Completed reading Nicholas Carr’s latest book "The Big Switch", I feel that it begins dramatically but the plot peters out before the end. M. McDonald has a detailed review which I agree a lot. Here I just want to discuss about the unbundling from chapter 8, "The Great Unbundling".
"For the publisher, the newspaper as a whole becomes far less important. What matters are the parts. Each story becomes a separate product standing naked in the marketplace. It lives or dies on its own economic merits."
I can not quite agree with this claim. Nicholas says:
"iTunes store has unbundled music, making it easy to buy by the song rather than the album. … TiVo … are unbundling television, separating the program from the network and its schedule. … YouTube goes even further, letting viewers watch brief clips rather than sitting through entire shows. Amazon.com has announced plans to unbundle books, selling them by the page. …"
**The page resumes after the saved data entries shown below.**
First-principles data

crystal & space group & case & functional & remark & configurational energy (P-4m2 ordering taken as zero) [meV atom⁻¹] \\
\hline
ordered Al0.5Ga0.5As & Ima2, No. 46 & - & GFN1-xTB (tight binding) & - & 2.502 \\
CuPt-ordered In0.5Al0.5P & - & - & r2SCAN+D3(BJ) & - & 15.44 \\
ordered AlP0.5Sb0.5 & F-43m, No. 216 & - & DFT-PBE & - & 15.27 \\
ordered AlAs0.5Sb0.5 & P-4m2, No. 115 & P222 ordering & MACE-MPA-0 (machine-learned potential) & - & -0.002 \\
GaBP2 & I2_12_12_1, No. 24 & - & PBE+D3(BJ) & doubtful: it includes the strain energy of another functional's geometry & -52.53 \\
ordered AlP0.5As0.5 & F-43m, No. 216 & - & DFT-r2SCAN & doubtful: it includes the strain energy of another functional's geometry & 1.601 \\
TiSi3O8 & I-42d, No. 122 & I-4 ordering & DFT-HSE06 & doubtful: it includes the strain energy of another functional's geometry & -13.58 \\
ordered ZnS0.5Se0.5 & Ima2, No. 46 & - & Stillinger-Weber (force field) & - & 1.190 \\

{"formula": "MoSSe", "sg": "P-6m2", "xc": "PBE+D3(BJ)", "cell volume per atom [Å3/atom]": 18.4}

r2SCAN predicts that the (101) surface plane of Rb₂TeBr₆ (I4/m, No. 87) (12.4 Å film) has a CBM depth below vacuum of 3.9 eV.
DSH gives orthorhombic MgCaSrP₂ (Cmc2₁, No. 36) a calculated band-gap energy of 2.06 eV.
PBEsol predicts that the orthorhombic Mo₂W₃Nb(110) surface (Imma, No. 74) (t_film = 6.1 Å) has a calculated band-gap energy of 0.00 eV.
PBEsol predicts that orthorhombic PtScGe (Pnma, No. 62) has a calculated band-gap energy of 0.00 eV.
HSE06 predicts that MgGa2GeO6 (C2/c) has a calculated band-gap energy of 4.11 eV.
First-principles data

## CdBi2 (P6/mmm)
GGA-PBE results
ρ: 9.578 g/cc
mean distance to the closest neighbouring atom: 3.283 Å
lattice parameter a: 5.654 Å
cell length c: 3.321 Å
mean Cd-site bond distance (CN = 14): 3.614 Å

## Al4ZrC4 (P-3m1)
BLYP results
density of states within about 0.4 eV of the Fermi energy: 0.119 states/eV per atom

## ordered Mg0.5Zn0.5O (R-3m)
PBEsol+D3 results
calculated lowest direct band-gap energy E_dir: 2.418 eV
measured: Mg0.5Zn0.5O (alloy, P63mc): band gap 4.5 eV (film)

## ordered Sn0.5Ge0.5 (P63mc), -1.2% biaxial strain in the (11-20) plane
PET-OMAD-S (machine-learned potential) results
lowest Γ-point phonon frequency excluding acoustic modes (imaginary reported as negative): 33.08 cm⁻¹

## Cu2SnS3 (Cm), +2% uniaxial strain along [100]
SevenNet-l3i5 (machine-learned potential) results
mean atomic volume: 20.8 A^3/atom
measured: unstrained Cu2SnS3 (Cc): volume 20.11 Å³/atom (diffraction)

## CsCl-type NiAl, +4.5% shear strain between [110] and [001]
GGA-PBEsol results
density of states within about 0.2 eV of the Fermi energy: 0.411 states/eV per atom
Fermi velocity averaged over the Fermi surface: 7.318 10⁵ m/s
E_strained − E_unstrained: 9.404 meV per atom
shear stress: 5.730 GPa

## ordered Ge1.5Sn1.5N4 (Pm)
TPSS results
calculated E_gap: 0.95 eV

## Pb2ZrTiO6 (P4mm)
revPBE results
remark: doubtful: it relaxed to a cell whose proportions differ from the given one's by over 8%
mean atomic volume: 15.3 A^3/atom

## Cr2S3 (R-3)
r²SCAN results
remark: doubtful: it includes the strain energy of another functional's geometry
E_form: -0.97 eV/atom
measured: Cr2S3 (phase not stated): formation enthalpy -432.3 kJ/mol (298.15 K)

## α-MnTe (P63/mmc), spins alternating (10-10) planes
GGA-PBE results
magnetization M: 0.00 Bohr magnetons per atom

## Sn3HfTi2O9 (P4mm)
GGA-PBE results
remark: doubtful
cell length c: 13.98 Å

## SrV2Al2O7 (P1)
r²SCAN results
highest spin moment of any atom: 1.820 μB

## AuIn (Pm-3m)
PBE+D3(BJ) results
remark: doubtful: it includes the strain energy of another functional's geometry
E_form: -0.08 eV/atom
measured: AuIn (phase not stated): formation enthalpy -10.8 kcal/mol (298.15 K)

## zinc-blende AlAs (F-43m)
MACE-MPA-0 (machine-learned potential) results
remark: without LO-TO splitting
ω_max(Γ): 330 cm⁻¹
measured: highest zone-centre phonon 363 cm⁻¹ (zinc blende, Raman)

## ordered PtNiGe0.5Si1.5 (Pm)
PET-OMat-S (machine-learned potential) results
E_form: -0.50 eV/atom

## K2NiF4-type Sr2CrO4
GGA-PBE results
mean atomic volume: 13.2 A^3/atom
measured: Sr2CrO4 (Pna21): volume 14.80 Å³/atom (diffraction)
Crystal & Space group & Case & Method & Result & observed \\
\hline
3R-InAgO2 & - & - & DFT (r2SCAN) & calculated minimum vertical band gap 1.488 eV & smallest direct gap = 3.0 eV (3-layer polytype, powder, diffuse reflectance) \\
Ag2HfSSe2 & C2/m, monoclinic & - & OFR2 & formation energy -0.8 eV per atom & - \\
CrNi3S4 & P-43m, cubic & - & DFT (PBEsol) & lattice parameter a 5.127 Å; density 4.389 g/cm^3; ⟨d_NN⟩ 2.161 Å & - \\
Rb4NaLiB2P4 & Cm & - & DFT (PBEsol) & atomic volume 27 Å^3/atom & - \\
NbSn2S2Se4 & P3m1, trigonal & (0001) biaxial strain, ε = +2.4% & rev-vdW-DF2 & calculated band gap E_g 0.0 eV & - \\
Te3As4 & R-3m & +1.2% biaxial strain in the (0001) plane & SCAN+rVV10 & calculated band gap E_g 0.0 eV & - \\
TlTiSe2 & C2/c, monoclinic & - & DFT (r2SCAN) & net magnetic moment μ 0.2 μB per atom & - \\
InGa5P6 & Pmm2, orthorhombic & - & DFT-LDA & hole effective mass (harmonic mean over directions) 0.223 m0 & - \\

Computed values

Calculations on a Pca2_1 ZrO2(111) ferroelectric capacitor with Mo(111) electrodes under short-circuit boundary conditions (6 cation planes thick, bcc Mo strained to fit the film, abrupt single-domain model, polarization counted from cubic fluorite, at the interface that the polarization points away from) with r2SCAN+rVV10 (remark: not checked against measurements; the electrode is strained by up to 6.8%) yield a number of contacts per unit area between film O and electrode Mo atoms of 15.3 per nm², a closest O(film)···Mo(electrode) contact of 2.09 Å, an average length of interfacial contacts between O atoms of the film and Mo atoms of the electrode of 2.21 Å, a number of contacts per unit area between film Zr and electrode Mo atoms of 30.6 per nm², a closest Zr(film)···Mo(electrode) contact of 2.93 Å and an average length of interfacial contacts between Zr atoms of the film and Mo atoms of the electrode of 3.49 Å.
## Ru(dmbd)(CO)3 adsorbed on Ru(0001) precovered with 3.8 NH per nm², 1.59 nm² cell, dmbd: 2,3-dimethylbutadiene
r²SCAN+rVV10//rev-vdW-DF2 results
remark: the same calculation in rev-vdW-DF2 missed its lab check on clean surfaces; a ligand is bound by another atom than usual; an adsorbed state may be short-lived
adsorption energy penalty vs. the clean surface (positive = weaker binding): 0.66 eV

At the PET-OMAD-S (machine-learned potential) level, Ni$_{2}$Ca$_{2}$O$_{5}$ [P4/mmm, no. 123] (biaxially strained by +2.4% in the (110) plane) shows an energy difference ΔE with respect to the unstrained lattice of 10.19 meV/atom and a mean in-plane normal stress in the tension-positive convention of 6.005 GPa.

Q: What does DFT (r2SCAN) give for RuCu9Al2 (#164) (at a pressure of 7.5 GPa)?
A: The lattice constant a is 4.036 Å, the unit-cell parameter c is 9.885 Å, the density is 8.655 g/cm3, the nearest-neighbor distance averaged over all atoms is 2.440 Å, the distance from copper to the closest atom in its first coordination shell is 2.416 Å and the largest Cu–ligand distance in the first coordination shell is 2.860 Å.

Task: estimate the DFT (PBE) result for beta-trigermanium tetranitride (+1% [0001] uniaxial strain).
Answer: lattice constant a 8.106 Å, unit-cell parameter c 3.142 Å, density 5.087 g/cm3, nearest-neighbor distance averaged over all atoms 1.855 Å, distance from nitrogen to the closest atom in its first coordination shell 1.850 Å and largest N–ligand distance in the first coordination shell 1.863 Å
In experiments on unstrained Ge3N4 (hexagonal), the density is 5.25 g/cm³ (powder, 298 K). In experiments on unstrained Ge3N4 (β, P63/m), a = 8.038, c = 3.074 Å.

Q: What does DFT (PBEsol) give for La3Ru4Fe4B6 (#42)?
A: The lattice constant a is 5.297 Å, the lattice parameter b is 9.745 Å, the unit-cell parameter c is 16.80 Å, the density is 8.498 g/cm3 and the nearest-neighbor distance averaged over all atoms is 2.223 Å.

Task: estimate the DFT (PBEsol) result for ZrMoN2 (P-3m1).
Answer: lattice constant a 2.937 Å, unit-cell parameter c 5.811 Å, density 8.231 g/cm3 and nearest-neighbor distance averaged over all atoms 2.207 Å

DFT results

Within optB88-vdW on rev-vdW-DF2 geometries, an ordered monolayer of the alcohol C18H38O (R-OH → RO* + H*, R = octadecyl, H* on a surface anion) on clean (-111) surface of monoclinic HfO₂ (Γ = 4.58 molecules nm⁻², 2/cell) (remark: this kind of calculation missed its lab check; such changes were mostly too negative; protons moved, so the layer isn't quite the equation's product) is found to have a change in work function on coating (the step in the vacuum level, with no band bending) of -1.83 eV.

Compound  System  Method  Remark  F 1s XPS peak position on a binding-energy scale zeroed at the adsorbate-free surface's vacuum level and calibrated with one measured line [eV]
dehydrated amorphous SiO2 with strained, exposed Si sites and 1.4 free OH/nm²  F atom (in F5W; bonded to W; one of 5 alike) of reacted WF6 (split into F5W (on O) and F (on Si)), surface concentration Γ = 0.69 nm⁻²  HSE06 ΔSCF on r2SCAN+rVV10 geometries  its lab check passed, but had no case like this; one small patch, and a learned potential made the glass; the surface is metastable, as it has a lower form; other products may be lower; less sure, as electrons probably drifted into a level that the hole pulls down  692.09
clean monoclinic HfO2(-111) slab  F atom (in F5W; bonded to W; F-W 1.84 Å) of reacted WF6 (split into F5W (on Hf and O) and F (on Hf)), surface concentration Γ = 0.76 nm⁻²  r2SCAN ΔSCF on r2SCAN+rVV10 geometries  its lab check passed, but had no case like this; other products may be lower  690.04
formula & space group & method & work function Φ [eV] \\
\hline
Y$_{5}$Ru$_{2}$(111) surface & C2/c & DFT (r2SCAN) & 2.75 \\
Calculated properties

Calculations on Mo2Se3Te (P3m1) (+2.4% uniaxial strain along [11-20]) with HSE06 hybrid DFT yield a computed band gap of 0.98 eV. Measurements on Mo2Se3Te (alloy, P63/mmc) find an optical gap of 1.42 eV (1 layer, photoluminescence peak).
Calculations on In3Sc4YN8 (Pm) ((001) in-plane biaxial strain of +2%) with DFT (PBEsol) yield a computed band gap of 1.06 eV.
Calculations on TlGaTe2 (I4/mcm) (-1.5% uniaxial strain along [001]) with HSE06@PBE yield a computed band gap of 0.58 eV. When unstrained TlGaTe2 (I4/mcm) is measured, the band gap is 0.84 eV (thermal gap from electrical transport).
Calculations on SiGe (R3m) ((11-20) in-plane biaxial strain of +0.5%) with r2SCAN meta-GGA yield a computed band gap of 0.63 eV. In the lab, Si0.5Ge0.5 (alloy, amorphous) shows an optical gap of 1.43 eV (film, hydrogenated a-Si,Ge:H, about 50 at.% Ge, magnetron sputtered, Tauc plot).
Calculations on rutile SnO2 (P4_2/mnm) with HSEsol yield a computed band gap of 2.67 eV. In the lab, it shows a band gap of 3.7 eV (rutile).
Calculations on GaSc6N7 (R-3m) (fixed Sc6InN7 cell) with DFT-LDA (remark: doubtful: the gap is so narrow that the bands may be crossed or inverted) yield a computed band gap of 0.13 eV.
Calculations on tetragonal LaOBiS2 (uniaxial strain ε = -0.75% along [110]) with HSE06@PBE yield a computed band gap of 1.25 eV. In the lab, LaOBiS2 (P4/nmm) shows an optical gap of 1.0 eV (from a Tauc plot that assumes a direct transition, at an unstated temperature, by diffuse reflectance, on a powder).
Calculations on tetragonal perovskite SnSrO3 (+3% biaxial strain parallel to (100), zero out-of-plane strain) with DFT-LDA yield a computed band gap of 1.03 eV. In experiments on unstrained SnSrO3 (Pnma), the band gap is 4.1 eV.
Within r²SCAN+rVV10, an unsupported 8-cation-layer (011) slab cleaved from ferroelectric o-ZrO2 (Pca21) (clean slab at -1.5% equibiaxial strain, polar axis along [001], surfaces named for the initial (as-cut) polarization direction) (remark: not checked against measurements; the film left that phase as it relaxed, and what it became depends on the search) is found to have an average metal–oxygen bond distance for O bonded to 3 cations at the negatively poled surface of 2.14 Å and a mean QTAIM charge of O coordinated by 3 cations at the negative-polarization surface of -1.32 e.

Simulation summary

Mg1 Pt1 Si1 (Pnma, orthorhombic) | r²SCAN | width of the hyperbolic energy window 0.00 eV | CIE 1976 a,b chroma 11 | CIELAB L* 81 | a* value 4 | CIE b* 11 | lowest plasma energy ħω_p over all polarisations 4.52 eV
AgGaTeSe (Pna21) | DD-RSH-CAM with spin-orbit coupling | computed bandgap 1.6 eV
Ho5 Mg3 S7 (P4/nmm, tetragonal) | a learned potential, on a structure that the potential relaxed and DFT didn't | MLIP-relaxed volume (no DFT relaxation) 19.80 Å3/atom | formation energy from a machine-learning potential on its own relaxed structure without DFT relaxation -1.911 eV per atom | MLIP energy above competing phases (MLIP-relaxed structure, no DFT relaxation) 61 meV per atom
Au1 Bi1 Pb1 (F-43m, cubic) | r²SCAN | decomposition energy ΔE$_d$ (compound minus competing phases) 28 meV per atom | electronic density of states at the Fermi level N(E$_F$) 0.34 per eV per atom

Simulation summary

Compound & Symmetry & Method & Remark & Computed band gap [eV] \\
\hline
Ni$_8$PdS$_8$ & Fm-3m, cubic & HSE06 & - & 0.00 \\
Co2Zr3B2N3 & I4/mmm & r2SCAN & - & 0.00 \\
MnUSe$_3$ & Cmcm, orthorhombic & HSE06 & - & 1.13 \\
K3Sc(PO4)2 & P-3 & HSE06 & - & 6.39 \\
Ruddlesden–Popper Ba$_3$Zr$_2$O$_7$ & - & HSE06 & - & 4.69 \\
RbAgZrCl6 & P-31c & HSE06 & - & 3.84 \\
HgIn2TeS3 & P1 & HSE06 & - & 1.67 \\
Cs$_3$HoY$_2$S$_6$ & C2/m, monoclinic & HSE06 & 4f levels left out & 3.04 \\
C$_{10}$H$_{22}$O$_4$SeSn$_2$ & P-1, triclinic & HSE06 & - & 4.99 \\
TlBaCeBr$_6$ & P-31c, trigonal & HSE06 & - & 4.63 \\
Rb5NbO4F2 & Amm2 & HSE06 & - & 5.19 \\
Ti$_3$Ni$_3$Ge$_2$Si & P-62m, hexagonal & HSE06 & - & 0.00 \\
SmDyNBrCl2 & C2/m & HSE06 & 4f levels left out & 3.08 \\
NaAgZnF$_4$ & Imma, orthorhombic & r2SCAN & - & 2.24 \\
Sc$_3$In$_2$ & R-3m, rhombohedral & r2SCAN & - & 0.00 \\
RbKGeSe$_2$S & C2/m, monoclinic & HSE06 & - & 2.76 \\
EuGa$_2$Br$_8$ & C2/m, monoclinic & r2SCAN+rVV10 & - & 0.46 \\
VMnCo4Si2 & R-3m & HSE06 & - & 0.00 \\
AuSc$_4$Se$_3$ & P2/c, monoclinic & r2SCAN & - & 0.00 \\
RbCuSbCl$_6$ & P1, triclinic & r2SCAN+rVV10 & - & 1.23 \\
La14CSb8O7 & P4bm & HSE06 & - & 0.00 \\
ScCu4Zn2 & I4/mmm & r2SCAN & - & 0.00 \\
Zn$_3$Ga$_{13}$ & Cm, monoclinic & r2SCAN & - & 0.00 \\
Ba2Cd2O2SeS & P3m1 & HSE06 & - & 2.61 \\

It is true that these services have a unbundling power. However, the conclusion is just the current status without any further analysis. I think the unbundling is not the end. In fact, people depend on some channels to obtain high quality works. These channels save people the energy to search the wanted information. We could call it "brand" or something else. But the concept beyond single product does exist. So the "each story becomes a separate product standing naked in the marketplace" situation will never happen. It is just a reorganization of how business is running. I think this can be empirically proved with some existing data. Maybe the performance of qidian.com fantasy fictions could be a proof. That is to say, readers’ trust on the author, besides the quality the fiction itself, has a significant impact on the performance.
I think my unsatisfied expectation of the latter part of the book comes from this reason as well. Carr merely lists the phenomenon rather than providing in-depth analysis and insights about the "utility computing" or "World Wide Computer. I hope that his next book (The Shallows, which claims to examine the intellectual and social consequences of the Internet) would be a better one on this problem.